The first one I saw stood quietly outside an office where I worked several years ago. I noticed its tall, graceful form and the colors of the foliage and the stem. Then as Spring progressed, it budded and bloomed; I was hooked. I’d always been attracted to green/purple/burgundy combinations but it was the lovely flowers that sealed the deal. I wasn’t sure what it was and felt very fortunate to happen upon it at a garden center shortly thereafter.
I admired it from afar for a few years, then bought one for myself about three years ago. Since my yard is always in a state of flux, ‘Husker Red’ lived in several different areas from full on afternoon sun to partial shade. No matter where I put it, it performed beautifully!
Last year, my clump was getting pretty big, so I divided it into about a dozen separate plants. Some I put in the ground immediately, some in pots, and a few were given away to a couple of neighbors and my good friend, Joyce. She didn’t seem all that excited about the pot of burgundy sticks I gave her with limp leaves hanging off them. I asked her to trust me.

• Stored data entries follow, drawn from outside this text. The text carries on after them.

Relaxed point defects in Sr2TmBiO6 (P21/c)

Each is one defect in a periodic cell, named by the atoms that it adds and removes. Nearby atoms may have rearranged, and its site needn't be the most stable one. Unless it was free, the lattice is the bulk crystal's, which may come from another functional.

Bi in place of one O atom (Bi9O47Sr16Tm8, charge -1), loosely relaxed in r2SCAN:
80
Lattice="-11.7245 0 0.0106 -5.8413 5.955 8.3407 5.8413 5.955 -8.3407" pbc="T T T"
O -6.482 6.331 -6.284
Sr 2.677 5.813 -6.176
O -0.263 6.168 -6.139
Sr -2.565 6.076 -5.3
O -4.634 4.447 -4.706
O 1.174 4.215 -4.576
O -4.387 7.389 -4.583
O 1.743 7.088 -4.382
Tm -2.908 3.077 -4.202
Bi -5.905 6.027 -4.21
Tm 2.874 8.895 -4.126
Bi 0.105 5.915 -4.014
Tm -2.961 9.003 -4.035
O -7.562 4.829 -3.948
O -1.243 7.561 -3.711
O -7.073 7.684 -3.74
O -1.62 4.784 -3.498
O -9.008 2.954 -2.233
O -3.6 2.964 -2.097
Sr 0.162 3.118 -2.092
Sr -6.061 3.274 -2.088
O -5.471 5.739 -2.139
Sr -8.634 6.1 -2.079
O -9.385 8.601 -2.072
Sr -0.062 9.081 -2.091
Sr -5.99 9.202 -2.1
O 0.654 5.703 -2.038
O -3.628 8.537 -2.02
Sr -2.997 6.084 -1.829
O -1.991 10.567 -0.852
O -7.793 11.025 -0.766
O -1.353 1.798 -0.702
O -6.974 7.671 -0.411
O -1.279 7.684 -0.399
O -6.74 1.922 -0.209
O -7.692 4.688 -0.195
O -1.824 4.658 -0.224
Bi -3.002 2.928 -0.077
Bi -3.016 8.888 -0.052
Tm -5.847 0.043 -0.03
Bi -8.77 2.865 0.034
Tm -11.724 5.852 0.044
Bi -8.784 8.667 0.046
Tm -0.652 11.865 0.01
Tm -5.889 5.91 0.065
O -3.923 1.048 0.163
O -10.987 10.124 0.173
O -4.754 10.042 0.319
O -10.661 4.03 0.424
O -4.633 4.166 0.371
O -4.071 7.123 0.433
Bi -9.457 11.582 0.371
O -9.99 7 0.586
O -2.29 9.397 1.855
O -2.579 2.874 1.993
Sr -5.843 2.79 2.096
Sr -8.773 5.505 2.144
Sr -3.059 5.549 2.063
O -12.311 6.098 2.121
Sr -11.634 8.633 2.058
O -8.259 2.968 2.232
O -6.34 6.086 2.191
Sr -5.848 8.644 2.152
O -8.143 9.66 2.169
Sr -11.834 2.917 2.255
O -3.976 7.239 3.614
O -9.973 7.221 3.723
O -4.623 4.159 3.77
O -10.494 4.314 3.795
Tm -2.862 9.009 3.978
Bi -11.668 6 4.09
Bi -5.84 5.986 4.263
O -13.326 4.682 4.352
O -12.774 7.768 4.392
O -7.032 7.875 4.449
O -7.679 4.787 4.533
Sr -14.489 6.39 5.687
Sr -8.877 6.356 6.026
O -11.282 5.826 6.144
O -16.446 6.485 7.179

Bi in place of one O atom (Bi9O47Sr16Tm8, charge +2, atomic moments summing to 0.9 μB), loosely relaxed in r2SCAN:
80
Lattice="-11.7245 0 0.0106 -5.8413 5.955 8.3407 5.8413 5.955 -8.3407" pbc="T T T"
Sr 2.843 5.637 -6.357
Sr -3.098 5.566 -6.263
O -0.754 6.315 -6.256
O -6.425 5.966 -6.11
O 1.175 4.25 -4.995
O 1.577 7.25 -4.962
O -4.69 4.18 -4.57
Bi 0.043 5.901 -4.385
O -4.158 7.089 -4.397
Tm -2.956 2.987 -4.164
Tm 2.849 3.02 -4.17
Bi -5.864 5.808 -4.086
Tm 2.79 8.804 -4.08
Tm -2.886 8.879 -4.13
O -1.638 4.717 -3.861
O -7.485 4.582 -3.691
O -7.094 7.541 -3.706
O -1.032 7.498 -3.326
O 0.986 5.344 -2.575
Sr -0.123 3.118 -2.276
O -9.879 8.217 -2.178
Sr -5.894 3.062 -2.077
O -5.321 5.613 -2.103
Sr -2.937 6.117 -2.099
Sr -0.199 9.677 -2.061
O -9.386 2.773 -2.028
O -3.199 2.936 -1.953
Sr -8.415 6.025 -1.951
O -3.371 8.841 -2.04
Sr -5.886 9.154 -1.994
Tm 0.261 6.876 -1.368
O -1.166 5.108 -0.646
O -7.176 1.691 -0.405
O -7.31 4.512 -0.354
O -6.938 7.626 -0.41
O -7.624 10.58 -0.395
O -1.069 8.09 -0.305
O -1.868 10.861 -0.334
O -0.981 2.105 -0.105
Tm -5.739 5.941 -0.004
Bi -8.834 8.852 -0.008
Bi -2.916 8.999 0.004
Tm -5.938 11.881 0.036
Tm -11.731 0.096 0.095
Bi -2.868 2.922 0.111
Bi -8.756 2.957 0.06
O -4.103 1.275 0.301
O -10.171 6.264 0.27
O -3.945 7.189 0.287
O -4.667 10.125 0.315
O -10.586 10.257 0.327
O -4.35 4.293 0.45
O -10.032 1.311 0.667
Bi -11.547 4.814 0.923
Sr -5.864 8.626 1.943
Sr -5.795 2.876 2.004
Sr -11.724 8.733 2.04
O -2.426 9.075 2.048
O -2.279 3.319 2.105
O -6.188 6.021 2.126
O -8.33 8.929 2.118
O -8.224 3.27 2.157
Sr -3.082 5.805 2.2
O -12.377 6.219 2.224
Sr -8.626 5.872 2.341
Sr -11.717 2.348 2.535
O -10.519 4.265 3.705
O -4.248 7.261 3.805
O -4.659 4.286 3.935
O -10.125 7.166 3.934
Bi -5.837 6.005 4.186
Bi -11.785 5.911 4.275
O -7.163 7.57 4.457
O -7.536 4.762 4.553
O -13.033 7.561 4.616
O -13.393 4.589 4.692
Sr -8.822 6.201 6.221
O -11.227 5.799 6.27
O -5.421 6.092 6.255
Sr -14.594 6.231 6.304

Bi in place of one O atom (Bi9O47Sr16Tm8, charge +4, atomic moments summing to 0.9 μB), loosely relaxed in r2SCAN:
80
Lattice="-11.7245 0 0.0106 -5.8413 5.955 8.3407 5.8413 5.955 -8.3407" pbc="T T T"
Sr -2.927 5.77 -6.305
Bi -6.497 4.862 -6.185
Sr 2.342 5.912 -6.211
O -0.404 6.133 -6.207
O -4.961 4.174 -4.826
O -4.274 7.28 -4.809
O 1.154 4.271 -4.564
O 1.545 7.249 -4.365
O -7.618 4.947 -4.137
Bi -0.095 5.948 -4.142
Tm 2.883 8.957 -4.115
O -1.795 4.75 -3.862
Bi -5.78 6.239 -3.737
O -1.297 7.602 -3.749
O -7.146 7.769 -3.399
Sr -0.05 3.215 -2.152
O -9.242 2.871 -2.089
O 0.378 5.737 -2.127
Sr -8.86 6.186 -2.053
Sr -0.117 9.13 -2.15
O -3.414 2.832 -2.044
Sr -5.875 3.103 -2.016
O -3.43 8.745 -2.021
O -9.421 8.831 -1.953
O -5.062 5.621 -1.947
Sr -2.686 6.185 -1.95
Sr -5.901 9.288 -1.94
O -7.517 4.665 -0.47
O -7.15 1.73 -0.377
O -1.255 1.735 -0.404
O -1.699 10.702 -0.35
O -1.7 4.609 -0.294
O -1.215 7.7 -0.31
O -7.075 7.766 -0.317
O -7.711 10.684 -0.293
Tm -5.919 0.015 0.001
Bi -8.76 3.001 -0.031
Bi -2.936 2.955 0.019
Tm 0.011 5.872 -0.036
Bi -8.805 8.916 0.016
Bi -2.884 8.962 -0.01
Tm -5.83 5.977 0.062
O -4.233 1.338 0.287
O -10.408 4.213 0.308
O -9.919 7.137 0.336
O -10.002 1.299 0.351
O -4.546 10.19 0.443
O -4.532 4.242 0.488
O -4.06 7.316 0.529
O -10.72 10.197 0.608
Sr -11.636 2.968 2.045
O -8.298 3.154 2.025
O -2.02 9.238 2.038
Sr -5.828 2.81 2.092
O -2.423 2.848 2.086
Sr -2.964 5.648 2.111
Sr -8.804 5.658 2.102
O -12.137 5.806 2.141
O -6.407 6.127 2.108
Sr -11.363 8.1 2.067
Sr -5.867 8.701 2.086
O -8.412 9.058 2.05
O -4.635 4.297 3.696
O -4.184 7.255 3.694
O -10.535 4.208 3.918
O -10.003 7.078 3.858
Bi -5.834 5.973 4.089
Tm -2.921 8.945 4.147
Tm -8.779 2.99 4.176
Bi -11.723 5.881 4.225
Tm -8.803 8.911 4.183
O -12.875 7.647 4.477
O -7.048 7.66 4.541
O -13.425 4.734 4.562
O -7.475 4.723 4.561
O -5.156 5.763 6.054
Sr -8.786 6.192 6.22
Sr -14.466 6.257 6.204
O -11.277 5.835 6.259
Tm -5.734 6.095 7.943

Bi in place of one Sr atom (Bi9O48Sr15Tm8, charge +3), loosely relaxed in r2SCAN:
80
Lattice="-11.7245 0 0.0106 -5.8413 5.955 8.3407 5.8413 5.955 -8.3407" pbc="T T T"
Sr 2.822 5.716 -6.34
Sr -3.012 5.747 -6.241
O -0.552 6.126 -6.215
O -6.443 6.127 -6.122
O 1.176 4.251 -4.601
O 1.686 7.18 -4.635
O -4.741 4.212 -4.54
O -4.249 7.209 -4.524
Tm -2.904 2.983 -4.172
Bi 0.048 5.955 -4.209
Tm 2.884 2.972 -4.149
Bi -5.857 5.935 -4.134
O -1.568 4.727 -3.65
O -1.173 7.597 -3.713
O -7.756 4.898 -3.554
O -7.233 7.515 -3.496
O -3.363 2.828 -2.051
Sr -5.82 3.093 -2.105
Sr -0.081 3.165 -2.076
O -5.359 5.719 -2.129
O 1.037 5.82 -2.127
Sr -2.888 6.2 -2.052
Bi -8.563 6.357 -2.085
O -3.384 8.786 -2.054
Sr -5.854 9.23 -2.08
Sr -0.136 9.21 -2.071
O -9.351 2.726 -2.031
O -9.387 8.447 -2.04
O -7.834 4.898 -0.596
O -7.279 7.548 -0.623
O -7.613 10.548 -0.491
O -7.115 1.834 -0.362
O -1.692 4.691 -0.403
O -1.255 7.68 -0.364
O -1.243 1.752 -0.328
O -1.753 10.644 -0.349
Tm -11.725 0.007 0.015
Tm -5.882 0.007 0.005
Bi -8.847 2.968 -0.02
Bi -2.909 2.987 -0.007
Tm -5.829 5.922 0.01
Tm -11.668 5.952 0.016
Bi -8.824 8.923 0.044
Bi -2.933 8.935 -0.005
O -4.144 1.297 0.344
O -4.623 4.185 0.342
O -4.645 10.138 0.327
O -10.496 4.168 0.4
O -4.176 7.251 0.353
O -10.485 10.137 0.354
O -9.988 1.266 0.453
O -9.979 7.258 0.517
O -8.245 3.216 1.991
O -2.422 3.158 2.041
O -8.207 9.133 2.032
Sr -5.778 2.731 2.066
Sr -11.655 2.775 2.058
Sr -2.946 5.762 2.057
O -12.182 6.077 2.122
O -6.36 6.102 2.101
Sr -11.687 8.649 2.082
Sr -5.741 8.685 2.122
O -2.454 9.092 2.056
Sr -8.847 5.728 2.154
O -10.527 4.236 3.835
O -4.674 4.244 3.818
O -10.028 7.198 3.841
O -4.172 7.166 3.785
Tm -2.961 3.011 4.117
Tm -8.762 2.979 4.16
Bi -11.709 5.959 4.17
Bi -5.856 5.952 4.169
O -7.528 4.731 4.539
O -12.906 7.685 4.506
O -7.029 7.656 4.531
O -13.376 4.696 4.557
O -5.35 5.794 6.221
O -11.249 5.866 6.218
Sr -14.588 6.208 6.222
Sr -8.732 6.188 6.254

Bi in place of one Tm atom (Bi9O48Sr16Tm7, charge +2), relaxed in r2SCAN:
80
Lattice="-11.7245 0 0.0106 -5.8413 5.955 8.3407 5.8413 5.955 -8.3407" pbc="T T T"
Tm -0.018 5.955 -8.334
O -6.429 6.155 -6.282
Sr -2.948 5.72 -6.213
Sr 2.806 5.714 -6.221
O -0.477 6.109 -6.209
O -4.685 4.261 -4.573
O -4.209 7.18 -4.558
O 1.173 4.244 -4.54
O 1.662 7.187 -4.524
Tm -8.802 2.977 -4.16
Tm -2.94 2.977 -4.164
Bi -0.007 5.957 -4.163
Bi -5.853 5.95 -4.146
O -1.692 4.738 -3.806
O -7.547 4.753 -3.824
O -1.212 7.648 -3.799
O -7.044 7.652 -3.821
Sr -5.915 3.207 -2.073
Sr -0.059 3.256 -2.118
O -5.342 5.783 -2.123
O 0.494 5.816 -2.121
Sr -8.739 6.201 -2.095
Sr -2.863 6.19 -2.077
Sr -0.062 9.126 -2.116
Sr -5.909 9.173 -2.093
O -9.313 2.797 -2.028
O -3.415 2.797 -2.026
O -9.3 8.781 -2.022
O -3.408 8.805 -2.02
O -7.144 1.747 -0.366
O -1.167 1.727 -0.412
O -1.725 4.636 -0.4
O -7.61 4.689 -0.401
O -7.102 7.722 -0.386
O -1.255 7.716 -0.377
O -7.627 10.649 -0.357
O -1.693 10.691 -0.423
Bi -11.721 -0.001 0.011
Bi -8.79 3.003 -0.011
Bi -2.951 2.98 0.012
Tm -11.723 5.954 0.012
Tm -5.861 5.955 0.006
Bi -8.77 8.928 0.001
Bi -2.932 8.906 0.022
O -10.011 1.204 0.415
O -4.088 1.255 0.367
O -10.471 4.186 0.387
O -4.622 4.184 0.394
O -4.113 7.222 0.414
O -9.998 7.272 0.414
O -10.549 10.183 0.428
O -4.573 10.165 0.38
O -8.313 3.105 2.031
O -2.425 3.127 2.036
O -8.306 9.109 2.039
O -2.403 9.118 2.038
Sr -5.813 2.737 2.108
Sr -11.666 2.784 2.13
Sr -8.857 5.72 2.092
Sr -2.985 5.706 2.106
O -12.218 6.09 2.135
O -6.379 6.128 2.134
Sr -11.658 8.651 2.132
Sr -5.806 8.703 2.083
O -10.512 4.26 3.81
O -4.677 4.259 3.829
O -10.031 7.172 3.817
O -4.176 7.159 3.832
Tm -14.645 2.978 4.183
Tm -8.783 2.977 4.176
Bi -11.714 5.953 4.176
Bi -5.868 5.96 4.157
O -13.384 4.723 4.539
O -7.514 4.731 4.563
O -7.036 7.649 4.587
O -12.894 7.666 4.551
O -11.244 5.8 6.222
Sr -14.527 6.2 6.241
Sr -8.774 6.185 6.223
O -5.291 5.754 6.291

Sr in place of one Tm atom (Bi20O120Sr41Tm19, charge -1), relaxed in r2SCAN:
200
Lattice="-11.7035 5.955 8.3459 -11.7454 5.955 -8.3248 -5.8413 -11.91 8.3407" pbc="T T T"
O -12.361 6.193 -6.06
O -10.56 4.245 -4.542
O -15.904 7.164 -4.532
Tm -14.66 2.987 -4.153
Tm -8.803 2.972 -4.167
O -12.916 1.701 -3.77
O -13.405 4.71 -3.698
O -11.208 -0.162 -2.12
Sr -14.613 0.245 -2.08
Sr -8.734 0.251 -2.078
Sr -17.648 3.22 -2.072
Sr -11.782 3.221 -2.078
O -17.08 5.781 -2.112
Sr -14.603 6.209 -2.057
O -15.178 2.797 -2.025
O -9.299 2.807 -2.034
O -7.629 -1.26 -0.387
O -13.471 -1.24 -0.407
O -18.824 1.783 -0.363
O -12.967 1.763 -0.37
O -7.114 1.756 -0.379
O -19.338 4.687 -0.371
O -13.477 4.685 -0.368
O -18.8 7.712 -0.38
Bi -14.613 -2.951 0.028
Bi -8.792 -2.977 0.008
Tm -17.597 0 0.019
Tm -11.717 0.002 0.008
Tm -5.858 -0.005 -0.001
Sr 0 0 0
Bi -14.655 2.973 0.01
Bi -8.79 2.978 0.007
Tm -17.58 5.946 0.016
Tm -11.724 5.955 0.01
Bi -20.488 8.891 0.027
O -10.474 -1.76 0.387
O -4.677 -1.807 0.381
O -16.329 -1.747 0.384
O -15.84 1.271 0.396
O -9.971 1.27 0.397
O -4.125 1.283 0.387
O -16.336 4.189 0.392
O -10.478 4.188 0.382
O -21.642 7.148 0.384
O -15.825 7.213 0.408
O -15.682 -4.639 0.492
O -22.146 10.011 0.467
O -8.281 -2.806 2.048
O -2.429 -2.809 2.037
O -8.252 3.132 2.039
Sr -14.715 -6.248 2.116
O -12.242 -5.779 2.139
Sr -17.528 -3.227 2.075
Sr -11.647 -3.222 2.09
Sr -5.805 -3.228 2.104
O -20.018 -2.79 2.064
O -14.08 -2.715 2.065
Sr -3.02 -0.257 2.062
Sr -20.57 -0.244 2.102
Sr -14.705 -0.223 2.089
Sr -8.839 -0.238 2.086
O -18.097 0.17 2.145
O -12.224 0.172 2.137
O -6.356 0.158 2.132
Sr -17.517 2.728 2.097
Sr -11.672 2.726 2.078
Sr -5.785 2.718 2.097
O -20 3.138 2.06
O -14.154 3.121 2.054
Sr -20.562 5.701 2.11
Sr -14.714 5.691 2.108
O -23.942 6.112 2.149
O -18.082 6.109 2.145
O -12.256 6.132 2.12
Sr -23.402 8.668 2.125
Sr -17.495 8.675 2.1
O -19.947 9.044 2.073
O -10.519 4.241 3.68
O -10.534 -7.652 3.772
O -15.882 -4.744 3.825
O -10.03 -4.737 3.797
O -4.171 -4.737 3.794
O -22.264 -1.711 3.809
O -16.405 -1.717 3.781
O -10.534 -1.705 3.782
O -4.672 -1.709 3.783
O -21.757 1.215 3.809
O -15.899 1.209 3.782
O -10.026 1.211 3.792
O -22.255 4.24 3.802
O -16.399 4.24 3.792
O -21.755 7.166 3.806
O -15.891 7.17 3.803
Bi -11.699 5.944 4.137
Bi -11.717 -5.95 4.173
Bi -17.589 -5.944 4.224
Bi -5.853 -5.95 4.171
Tm -20.496 -2.983 4.192
Tm -14.641 -2.971 4.162
Tm -8.786 -2.97 4.175
Bi -23.441 -0.001 4.187
Bi -17.576 -0.004 4.183
Bi -11.712 0.004 4.179
Bi -5.848 0.001 4.175
Tm -20.502 2.97 4.186
Tm -14.648 2.971 4.199
Tm -8.793 2.984 4.169
Bi -23.435 5.95 4.189
Bi -17.572 5.95 4.187
O -13.408 4.744 4.532
O -13.398 -7.17 4.558
O -7.533 -7.166 4.555
O -12.89 -4.24 4.569
O -7.033 -4.239 4.558
O -19.263 -1.21 4.569
O -13.39 -1.209 4.578
O -7.532 -1.214 4.552
O -24.616 1.71 4.577
O -18.755 1.705 4.578
O -12.884 1.717 4.58
O -7.025 1.711 4.552
O -25.117 4.737 4.566
O -19.259 4.737 4.565
O -18.755 7.652 4.59
O -18.77 -4.24 4.681
Sr -5.885 -8.668 6.236
O -17.033 -6.131 6.24
O -11.207 -6.109 6.215
O -5.347 -6.113 6.212
O -22.931 -0.158 6.23
O -17.065 -0.172 6.224
O -11.191 -0.172 6.215
O -17.046 5.779 6.222
Sr -14.573 6.248 6.244
O -9.341 -9.044 6.288
Sr -11.793 -8.675 6.261
Sr -14.574 -5.692 6.253
Sr -8.727 -5.701 6.251
O -21.036 -3.131 6.322
O -15.135 -3.122 6.306
O -9.288 -3.139 6.301
Sr -23.503 -2.717 6.264
Sr -17.617 -2.726 6.283
Sr -11.771 -2.729 6.264
Sr -20.448 0.239 6.275
Sr -14.583 0.223 6.272
Sr -8.718 0.245 6.26
Sr -26.271 0.258 6.302
O -15.21 2.713 6.295
O -26.857 2.812 6.322
O -21.006 2.806 6.313
O -9.272 2.791 6.298
Sr -23.483 3.227 6.256
Sr -17.643 3.223 6.271
Sr -11.763 3.228 6.286
O -7.141 -10.009 7.895
O -13.602 4.633 7.859
O -13.464 -7.213 7.953
O -7.647 -7.147 7.978
O -18.811 -4.188 7.979
O -12.953 -4.19 7.968
O -25.163 -1.283 7.974
O -19.318 -1.27 7.964
O -13.448 -1.272 7.964
O -12.961 1.744 7.976
O -24.608 1.809 7.981
O -18.814 1.761 7.974
Bi -8.801 -8.89 8.334
Tm -11.708 -5.946 8.345
Bi -8.771 -2.977 8.343
Tm -11.691 0 8.342
Bi -14.675 2.951 8.332
Bi -20.499 -2.978 8.355
Bi -14.633 -2.973 8.35
Tm -23.43 0.006 8.362
Tm -17.571 -0.001 8.353
O -10.49 -7.712 8.74
O -15.812 -4.685 8.729
O -9.951 -4.687 8.731
O -22.174 -1.756 8.741
O -16.321 -1.763 8.73
O -10.464 -1.783 8.724
O -21.658 1.26 8.749
O -15.818 1.242 8.77
Sr -14.686 -6.209 10.419
Sr -17.506 -3.221 10.439
Sr -11.64 -3.221 10.433
O -19.99 -2.807 10.395
O -14.11 -2.797 10.386
Sr -20.555 -0.251 10.439
Sr -14.676 -0.245 10.441
O -12.209 -5.781 10.473
O -18.081 0.162 10.481
O -15.884 -4.709 12.059
O -16.372 -1.7 12.129
Tm -20.485 -2.972 12.528
Tm -14.628 -2.987 12.513
O -13.385 -7.163 12.895
O -18.729 -4.244 12.903
O -16.93 -6.192 14.421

This Spring, Joyce has done a lot in her garden, too – adding, moving, rearranging. She told me a few weeks ago that her favorite plant to look at in her garden was that one I gave her last year. She loves the form, the silhouette, the color, the leaves and the flowers. All the same things I love about it, too.
So I took another look at my old favorite and began taking pictures. I’ve always loved Husker Red, but it did become like part of the background. Joyce’s appreciation made me remember the things I’ve always loved about it:
- It’s tall.
- It’s drought tolerant.
- It’s deer and rabbit resistant.
- It’s colorful, even without flowers.
- It grows and blooms well from full sun to part shade.
- It looks great and behaves well with many other plants.
- It attracts hummingbirds, bees, butterflies and birds.
Penstemon digitalis ‘Husker Red’ was developed at the University of Nebraska (home of the Nebraska Cornhuskers) and was named the Perennial Plant of the Year for 1996.
If you haven’t yet given ‘Husker Red’ a try, go get one now! Give it well drained soil and you won’t be disappointed!